Each line of the data below should be repeated exactly.

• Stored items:
-*-*-
Calculated properties

DFT-r2SCAN run on AgAlO2 (P63/mmc) finished: average electron effective mass = 0.54 m0
AMSET (r2SCAN's bands fitted to HSE06's, with spin-orbit coupling) run on tetragonal lanthanum copper oxysulfide (P4/nmm, No. 129), temperature: 300, bands: hse06, carriers: holes, doping: 19 finished: μh (AMSET, 300 K, second-best axis) = 19 cm²/Vs, relative contribution of polar optical phonons to hole scattering in the pure crystal at 300 K = 98 %, intrinsic hole–polar-phonon scattering rate at 300 K = 120.7 per ps, p-type Seebeck coefficient S (10¹⁹ cm⁻³, 300 K, AMSET) = 353 μV/K
DFT-r2SCAN run on HoCuAsH (P4/nmm) finished: ρ = 8.78 g cm⁻³, energy above the convex hull of competing phases = 43 meV per atom, electronic DOS g(EF) = 0.02 per eV per atom
r2SCAN+rVV10 run on BaPbS2 (R-3m) finished: net magnetization = 0.00 μB/atom
DFT-HSE06 run on rhombohedral KScTe2 (R-3m, No. 166) finished: theoretical Eg (direct) = 2.24 eV
r2SCAN+rVV10 run on cubic cesium hexaiodostannate(IV) (Fm-3m, No. 225) finished: theoretical Kane energy at the minimum direct band gap = 0.00 eV, theoretical absorption onset offset E_onset − Eg = 0.51 eV
DFT-PBEsol run on rhombohedral LaY2Si (R-3m, No. 166) finished: atomic volume = 28.8 A^3/atom
DFT-r2SCAN run on hexagonal CaRh6P4 (P-6m2, No. 187) finished: formation enthalpy = -0.92 eV atom⁻¹
DFT-r2SCAN run on rhombohedral LiMg2IO6 (R3, No. 146) (remark: without LO-TO splitting) finished: ω_max(Γ) = 714 cm⁻¹
DFT-r2SCAN run on triclinic Ta(TeO3)2Cl (P-1, No. 2) finished: high-frequency dielectric constant = 4.58
r2SCAN, of the electrons alone, at long wavelengths run on tetragonal strontium perrhenate (P4/nnc, No. 126) finished: optical index n = 1.570, n_max − n_min = 0.018
DFT-r2SCAN run on orthorhombic ZnPt3O6 (Cmmm, No. 65) finished: net magnetization = 0.00 μB/atom
DFT-PBEsol run on tetragonal ThSnSe (P4/nmm, No. 129) finished: room-temperature resistivity = 11.9 μΩ cm
PBEsol against the same mixture run on tetragonal Ca2Sn5Sb (P4/mmm, No. 123), compare: mixture finished: formation energy with respect to competing phases (PBEsol) = -18 meV per atom
r2SCAN, from the optical spectrum run on cubic RaIrSb (P213, No. 198), wavelength: 633, thickness: 10 finished: Drude plasma frequency = 2.32 eV
DFT-r2SCAN run on orthorhombic MgCoB (Pnma, No. 62) finished: solar absorption efficiency of a flat surface = 48 %, localised surface plasmon Q factor (−ε1/ε2) for 250 nm light = 0.44, reflectance R at λ = 250 nm = 50 %, visible light transmission (VLT) at 10 nm film thickness = 27 %, polarization-dependent reflectance difference (250 nm) = 10 points, plasma frequency anisotropy ωp,mid/ωp,max along the principal axes = 0.85
DFT-r2SCAN run on orthorhombic PbPtO3 (Cmcm, No. 63) finished: formation enthalpy = -0.88 eV atom⁻¹
DFT-r2SCAN run on orthorhombic BeB2C2 (Pmm2, No. 25) finished: net magnetization = 0.00 μB/atom
DFT-r2SCAN run on ScTiAlB2 (Amm2) finished: lowest principal value of ρe-ph at 300 K from the r2SCAN functional = 18.82 μΩ cm, resistivity ratio of the least conductive to the most conductive direction at the r2SCAN level = 1.68, Ziman resistivity ρe-ph at T = 77 K (r²SCAN) = 1.45 μΩ cm, temperature coefficient of the phonon-limited resistivity at 300 K = 0.48 % per K, r2SCAN Drude scattering time τ at 300 K = 15.8 fs, intraband plasma energy at the r2SCAN level = 3.49 eV
DFT-r2SCAN run on tetragonal CaRhN (P42/mmc, No. 131) finished: ρ = 5.39 g cm⁻³, energy above the convex hull of competing phases = -107 meV per atom, cohesive energy = 4.82 eV atom⁻¹, electronic DOS g(EF) = 0.42 per eV per atom
r2SCAN+D4 run on tetragonal Lu2C3Cl2 (I4/mmm, No. 139) finished: net magnetization = 0.00 μB/atom
DFT-r2SCAN run on hexagonal SrGaGe (P-6m2, No. 187) finished: formation enthalpy = -0.61 eV atom⁻¹
DFT-r2SCAN run on KZnPO4 (P63) finished: net magnetization = 0.00 μB/atom
DFT-r2SCAN run on YNbC2 (P-6m2) finished: ρ = 6.30 g cm⁻³, cohesive energy = 6.93 eV atom⁻¹, electronic DOS g(EF) = 0.335 per eV per atom
DFT-r2SCAN run on tetragonal cesium hydrogen sulfide (P4mm, No. 99) finished: formation enthalpy = -0.92 eV atom⁻¹; vs experiment: CsHS (Pm-3m): formation enthalpy -263.2 kJ/mol
linear response in PBEsol run on tetragonal Zr2P3S (P4mm, No. 99) finished: electron-phonon coupling parameter λel-ph = 0.51
r2SCAN+rVV10 run on monoclinic zirconium nitride iodide (P21/c, No. 14), temperature: 300 finished: vdW-corrected r2SCAN phonon thermal conductivity κph in the direction of best heat conduction at 300 K = 9.5 W m-1 K-1, worst-direction phonon thermal conductivity kph at 300 K (Boltzmann transport, r2SCAN) = 0.43 W m-1 K-1, lattice thermal conductivity anisotropy κ_max/κ_min at 300 K (dispersion-corrected r2SCAN) = 22.3, isotopically pure average lattice thermal conductivity at 300 K (r2SCAN, BTE) = 5.86 W m-1 K-1, mean relative phonon linewidth at 300 K (dispersion-corrected r2SCAN) = 1.7 %, proportion of κL due to wave-like phonon tunnelling at 300 K (Boltzmann equation, r2SCAN) = 3 %
anisotropic Eliashberg theory in PBEsol run on monoclinic CsPtPb (P21/m, No. 11) finished: critical temperature within the anisotropic Migdal–Eliashberg formalism = 0.4 K
a learned potential, at 300 K with vibrations, on a structure that the potential relaxed and DFT didn't run on orthorhombic Mo4Ni3Al5B4 (Pmmm, No. 47) finished: volume at 300 K from a machine-learned potential including vibrational effects = 11.58 A^3/atom
r2SCAN+D4 run on trigonal selenium disulphide (P-3m1, No. 164) finished: smallest energy separation to the next band among states near the valence band maximum = 0.83 eV, effective hole mass mh* along the direction of smallest mass = 0.54 m0, largest principal effective mass of holes = 1.55 m0, separation ΔE between the top valence band and the next lower band at the hole band edge = 0.95 eV, average in-plane hole effective mass = 0.54 m0
r2SCAN+rVV10 run on ZnUO4 (Imma) finished: atomic volume = 12.2 A^3/atom
DD-RSH-CAM with spin-orbit coupling run on CaZn2N2 (P-3m1) finished: theoretical bandgap = 2.10 eV; vs experiment: band gap 1.98 eV (trigonal, isostructural to CaMg2N2, ceramic, 10 K, photoluminescence)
-*-*-
• Your solution:
Calculated properties

DFT-r2SCAN run on AgAlO2 (P63/mmc) finished: average electron effective mass = 0.54 m0
AMSET (r2SCAN's bands fitted to HSE06's, with spin-orbit coupling) run on tetragonal lanthanum copper oxysulfide (P4/nmm, No. 129), temperature: 300, bands: hse06, carriers: holes, doping: 19 finished: μh (AMSET, 300 K, second-best axis) = 19 cm²/Vs, relative contribution of polar optical phonons to hole scattering in the pure crystal at 300 K = 98 %, intrinsic hole–polar-phonon scattering rate at 300 K = 120.7 per ps, p-type Seebeck coefficient S (10¹⁹ cm⁻³, 300 K, AMSET) = 353 μV/K
DFT-r2SCAN run on HoCuAsH (P4/nmm) finished: ρ = 8.78 g cm⁻³, energy above the convex hull of competing phases = 43 meV per atom, electronic DOS g(EF) = 0.02 per eV per atom
r2SCAN+rVV10 run on BaPbS2 (R-3m) finished: net magnetization = 0.00 μB/atom
DFT-HSE06 run on rhombohedral KScTe2 (R-3m, No. 166) finished: theoretical Eg (direct) = 2.24 eV
r2SCAN+rVV10 run on cubic cesium hexaiodostannate(IV) (Fm-3m, No. 225) finished: theoretical Kane energy at the minimum direct band gap = 0.00 eV, theoretical absorption onset offset E_onset − Eg = 0.51 eV
DFT-PBEsol run on rhombohedral LaY2Si (R-3m, No. 166) finished: atomic volume = 28.8 A^3/atom
DFT-r2SCAN run on hexagonal CaRh6P4 (P-6m2, No. 187) finished: formation enthalpy = -0.92 eV atom⁻¹
DFT-r2SCAN run on rhombohedral LiMg2IO6 (R3, No. 146) (remark: without LO-TO splitting) finished: ω_max(Γ) = 714 cm⁻¹
DFT-r2SCAN run on triclinic Ta(TeO3)2Cl (P-1, No. 2) finished: high-frequency dielectric constant = 4.58
r2SCAN, of the electrons alone, at long wavelengths run on tetragonal strontium perrhenate (P4/nnc, No. 126) finished: optical index n = 1.570, n_max − n_min = 0.018
DFT-r2SCAN run on orthorhombic ZnPt3O6 (Cmmm, No. 65) finished: net magnetization = 0.00 μB/atom
DFT-PBEsol run on tetragonal ThSnSe (P4/nmm, No. 129) finished: room-temperature resistivity = 11.9 μΩ cm
PBEsol against the same mixture run on tetragonal Ca2Sn5Sb (P4/mmm, No. 123), compare: mixture finished: formation energy with respect to competing phases (PBEsol) = -18 meV per atom
r2SCAN, from the optical spectrum run on cubic RaIrSb (P213, No. 198), wavelength: 633, thickness: 10 finished: Drude plasma frequency = 2.32 eV
DFT-r2SCAN run on orthorhombic MgCoB (Pnma, No. 62) finished: solar absorption efficiency of a flat surface = 48 %, localised surface plasmon Q factor (−ε1/ε2) for 250 nm light = 0.44, reflectance R at λ = 250 nm = 50 %, visible light transmission (VLT) at 10 nm film thickness = 27 %, polarization-dependent reflectance difference (250 nm) = 10 points, plasma frequency anisotropy ωp,mid/ωp,max along the principal axes = 0.85
DFT-r2SCAN run on orthorhombic PbPtO3 (Cmcm, No. 63) finished: formation enthalpy = -0.88 eV atom⁻¹
DFT-r2SCAN run on orthorhombic BeB2C2 (Pmm2, No. 25) finished: net magnetization = 0.00 μB/atom
DFT-r2SCAN run on ScTiAlB2 (Amm2) finished: lowest principal value of ρe-ph at 300 K from the r2SCAN functional = 18.82 μΩ cm, resistivity ratio of the least conductive to the most conductive direction at the r2SCAN level = 1.68, Ziman resistivity ρe-ph at T = 77 K (r²SCAN) = 1.45 μΩ cm, temperature coefficient of the phonon-limited resistivity at 300 K = 0.48 % per K, r2SCAN Drude scattering time τ at 300 K = 15.8 fs, intraband plasma energy at the r2SCAN level = 3.49 eV
DFT-r2SCAN run on tetragonal CaRhN (P42/mmc, No. 131) finished: ρ = 5.39 g cm⁻³, energy above the convex hull of competing phases = -107 meV per atom, cohesive energy = 4.82 eV atom⁻¹, electronic DOS g(EF) = 0.42 per eV per atom
r2SCAN+D4 run on tetragonal Lu2C3Cl2 (I4/mmm, No. 139) finished: net magnetization = 0.00 μB/atom
DFT-r2SCAN run on hexagonal SrGaGe (P-6m2, No. 187) finished: formation enthalpy = -0.61 eV atom⁻¹
DFT-r2SCAN run on KZnPO4 (P63) finished: net magnetization = 0.00 μB/atom
DFT-r2SCAN run on YNbC2 (P-6m2) finished: ρ = 6.30 g cm⁻³, cohesive energy = 6.93 eV atom⁻¹, electronic DOS g(EF) = 0.335 per eV per atom
DFT-r2SCAN run on tetragonal cesium hydrogen sulfide (P4mm, No. 99) finished: formation enthalpy = -0.92 eV atom⁻¹; vs experiment: CsHS (Pm-3m): formation enthalpy -263.2 kJ/mol
linear response in PBEsol run on tetragonal Zr2P3S (P4mm, No. 99) finished: electron-phonon coupling parameter λel-ph = 0.51
r2SCAN+rVV10 run on monoclinic zirconium nitride iodide (P21/c, No. 14), temperature: 300 finished: vdW-corrected r2SCAN phonon thermal conductivity κph in the direction of best heat conduction at 300 K = 9.5 W m-1 K-1, worst-direction phonon thermal conductivity kph at 300 K (Boltzmann transport, r2SCAN) = 0.43 W m-1 K-1, lattice thermal conductivity anisotropy κ_max/κ_min at 300 K (dispersion-corrected r2SCAN) = 22.3, isotopically pure average lattice thermal conductivity at 300 K (r2SCAN, BTE) = 5.86 W m-1 K-1, mean relative phonon linewidth at 300 K (dispersion-corrected r2SCAN) = 1.7 %, proportion of κL due to wave-like phonon tunnelling at 300 K (Boltzmann equation, r2SCAN) = 3 %
anisotropic Eliashberg theory in PBEsol run on monoclinic CsPtPb (P21/m, No. 11) finished: critical temperature within the anisotropic Migdal–Eliashberg formalism = 0.4 K
a learned potential, at 300 K with vibrations, on a structure that the potential relaxed and DFT didn't run on orthorhombic Mo4Ni3Al5B4 (Pmmm, No. 47) finished: volume at 300 K from a machine-learned potential including vibrational effects = 11.58 A^3/atom
r2SCAN+D4 run on trigonal selenium disulphide (P-3m1, No. 164) finished: smallest energy separation to the next band among states near the valence band maximum = 0.83 eV, effective hole mass mh* along the direction of smallest mass = 0.54 m0, largest principal effective mass of holes = 1.55 m0, separation ΔE between the top valence band and the next lower band at the hole band edge = 0.95 eV, average in-plane hole effective mass = 0.54 m0
r2SCAN+rVV10 run on ZnUO4 (Imma) finished: atomic volume = 12.2 A^3/atom
DD-RSH-CAM with spin-orbit coupling run on CaZn2N2 (P-3m1) finished: theoretical bandgap = 2.10 eV; vs experiment: band gap 1.98 eV (trigonal, isostructural to CaMg2N2, ceramic, 10 K, photoluminescence)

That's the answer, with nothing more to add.